1. the lawn last summer was covered in ants, making it very annoying when

we
sat in our garden, how can I stop the ants this year? maybe put poison

down?

Where I live the ants seem to occupy sandy areas, maybe your soil is sandy?


2. I have some 4 old tree stumps in the garden which have been cut about 5
inch tall, how can I get shut of them, I know you can buy tree stump

killer,
is it any good?


Sorry I don't know enough about stumps, not got any in my garden,
but if the stump killer liquid/powder? is not too expensive, then its worth
ago.

3. All the lawn is very hilly and patchy, how is the best way of levelling
it, someone told me to put top soil down, another dig it all up and seed

it,
I don't have much spare money, the lawn is 42 ft x 120 ft


Thats quite a fair size lawn! I Just priced some seed on the net and to
re-grow a new lawn from seed for your lawn dimensions (469 m2) sorry about
the metric! but this is how its sold nowadays! Would be between £78 - £102
(for 15 Kg) enough for your lawn size.

To re-turf would cost £613 - £1186 for the turf alone!

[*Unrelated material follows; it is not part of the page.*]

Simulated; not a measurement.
{"formula": "LiScSi2O6", "space_group": "C2/c", "property": "spin–orbit splittings at the band edges", "method": {"name": "r²SCAN with spin–orbit coupling", "program": "dft", "known_error": "In our tests on 11 semiconductors with no atom heavier than tellurium, r²SCAN's split-off energies were typically 5% under the measured ones (in Carrier and Wei, arXiv:cond-mat/0403409), while its gaps are usually too narrow, and its spin splittings have had only one test against measurement (Sakano et al., arXiv:1205.3005)."}, "notes": ["The bands, and so the gap, were made self-consistent with spin–orbit coupling, with no atom moved.", "The crystal has an inversion, which with time reversal keeps every level twofold, so no band's spins are split.", "Coordinates of k are in the reciprocal axes of the conventional cell.", "The remaining notes are on the crystal's structure and ground state.", "The gap in r²SCAN is typically 20 to 30% too narrow, by our tests."], "structure": {"cell": {"a": 9.783, "b": 8.986, "c": 5.359, "beta": 110.36}, "sites": [["Li", "4e", 0, 0.2545, 0.25], ["Sc", "4e", 0, 0.6065, 0.25], ["Si", "8f", 0.2002, 0.0866, 0.7225], ["O", "8f", 0.1212, 0.4159, 0.1583], ["O", "8f", 0.1279, 0.2483, 0.6499], ["O", "8f", 0.1455, 0.0102, 0.948]], "relaxed_in": "r²SCAN", "starting_structure": "a measured one from the Crystallography Open Database"}, "values": {"r²SCAN_gap_without_the_coupling_eV": 5.64, "r²SCAN_gap_with_the_coupling_eV": 5.64, "valence_top_at": "zone-boundary point k = (1, 0, 0)", "conduction_bottom_at": "zone-boundary point k = (0, 0, 0.5)", "valence_spin_splitting_meV": 0, "valence_spin_splitting_coefficient_α_eV_Å": 0, "conduction_spin_splitting_meV": 0, "conduction_spin_splitting_coefficient_α_eV_Å": 0}, "ground_state": {"method": "r²SCAN", "program": "dft", "energy_above_hull_meV_per_atom": 0, "magnetic_order": "none"}, "notes_on_the_results": {"notes": ["Without the coupling, neither edge is a threefold level that lies clear of the other bands, so no split-off energy is given."]}, "run_times": {"this_property": ["r²SCAN+SOC single point with band energies (20 atoms, 45 k-points, with a search for the band edges over many further k-points): 11 s on 16 vCPUs (AMD EPYC)."]}}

You could level any lumps in the lawn as a previous poster suggested.

As I mentioned before, I get the feeling the soil beneath your lawn is of a
sandy nature, and will encourage the ants, and I know this is going to be
hard work on a lawn this size but you need to buy/borrow a lawn aeriator,
the kind that removes small plugs of soil. I would do it in sections then I
would rake in well a mixture of topsoil and compost, this would hopefully
retain moisture for longer and may discourage the ants.

I would avoid using a weed and feed mixture as this would prevent you from
sowing grass seed in the near future.

If you have got children or pets I would leave seed sowning until Sept/Oct
when they would be less likely to want to run about on it.

One other thing, established lawns love being cut, it promotes root growth,
so in the height of the summer season you need to be cutting your lawn twice
a week!

Welcome to gardening! ( mind you with a lawn your size it could be more like
farming! ).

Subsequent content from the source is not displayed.